Hey all,
I’m doing some text mining in the last time, so I needed a reliable list of german stop words.
The only real advanced version I have found was the lucene ”GermanAnalyzer”. That is the seed of the following list I wanted to share with you.
I already formatted this as an array that is put into a HashSet, so you can easily use it within your Java code via HashSet#contains(token).

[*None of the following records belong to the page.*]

Relaxed structures: Co

In pure Co, one Co atom in 36 was replaced by Na, Ca or Sc. All runs used one cell of 36 atoms, in which the atoms and the lattice relaxed.

Na substituting for Co in Co (P63/mmc), 1 in 36, spin-polarized, relaxed in PBEsol:
{"group": "P-6m2", "cell": {"a": 7.406, "c": 7.996}, "sites": [["Co", "1b", 0, 0, 0.5], ["Co", "1c", "1/3", "2/3", 0], ["Co", "1d", "1/3", "2/3", 0.5], ["Co", "1e", "2/3", "1/3", 0], ["Co", "1f", "2/3", "1/3", 0.5], ["Co", "6l", 0.0021, 0.3429, 0], ["Co", "6m", 0.3352, 0.0013, 0.5], ["Co", "6n", 0.1122, 0.5561, 0.2514], ["Co", "6n", 0.1142, 0.2284, 0.2595], ["Co", "6n", 0.4431, 0.2215, 0.2476], ["Na", "1a", 0, 0, 0]]}

Na substituting for Co in Co (P63/mmc), 1 in 36, spin-polarized, relaxed in r2SCAN:
{"group": "P-6m2", "cell": {"a": 7.442, "c": 8.104}, "sites": [["Co", "1b", 0, 0, 0.5], ["Co", "1c", "1/3", "2/3", 0], ["Co", "1d", "1/3", "2/3", 0.5], ["Co", "1e", "2/3", "1/3", 0], ["Co", "1f", "2/3", "1/3", 0.5], ["Co", "6l", 0.0032, 0.345, 0], ["Co", "6m", 0.3357, 0.002, 0.5], ["Co", "6n", 0.1129, 0.5565, 0.2517], ["Co", "6n", 0.1143, 0.2286, 0.2611], ["Co", "6n", 0.4423, 0.2212, 0.2453], ["Na", "1a", 0, 0, 0]]}

Ca substituting for Co in Co (P63/mmc), 1 in 36, spin-polarized, relaxed in PBEsol:
{"group": "P-6m2", "cell": {"a": 7.436, "c": 8.035}, "sites": [["Ca", "1a", 0, 0, 0], ["Co", "1b", 0, 0, 0.5], ["Co", "1c", "1/3", "2/3", 0], ["Co", "1d", "1/3", "2/3", 0.5], ["Co", "1e", "2/3", "1/3", 0], ["Co", "1f", "2/3", "1/3", 0.5], ["Co", "6l", 0.0021, 0.3467, 0], ["Co", "6m", 0.3377, 0.0027, 0.5], ["Co", "6n", 0.1123, 0.5561, 0.2514], ["Co", "6n", 0.1162, 0.2324, 0.2652], ["Co", "6n", 0.4419, 0.221, 0.2469]]}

public final static HashSet<String> GERMAN_STOP_WORDS = new HashSet<String>(
Arrays.asList(new String[] { "and", "the", "of", "to", "einer",
"eine", "eines", "einem", "einen", "der", "die", "das",
"dass", "daß", "du", "er", "sie", "es", "was", "wer",
"wie", "wir", "und", "oder", "ohne", "mit", "am", "im",
"in", "aus", "auf", "ist", "sein", "war", "wird", "ihr",
"ihre", "ihres", "ihnen", "ihrer", "als", "für", "von",
"mit", "dich", "dir", "mich", "mir", "mein", "sein",
"kein", "durch", "wegen", "wird", "sich", "bei", "beim",
"noch", "den", "dem", "zu", "zur", "zum", "auf", "ein",
"auch", "werden", "an", "des", "sein", "sind", "vor",
"nicht", "sehr", "um", "unsere", "ohne", "so", "da", "nur",
"diese", "dieser", "diesem", "dieses", "nach", "über",
"mehr", "hat", "bis", "uns", "unser", "unserer", "unserem",
"unsers", "euch", "euers", "euer", "eurem", "ihr", "ihres",
"ihrer", "ihrem", "alle", "vom" }));
Note that there are some english words as well, if you don’t need them, they are just in the first section of the array. So you can easily remove them ;)
If you have a good stemmer, you can remove other words as well.
How did I extract them?
These words are the words that had the highest word frequency in a large set (> 10 Mio.) of text and html documents.
Have fun and good luck!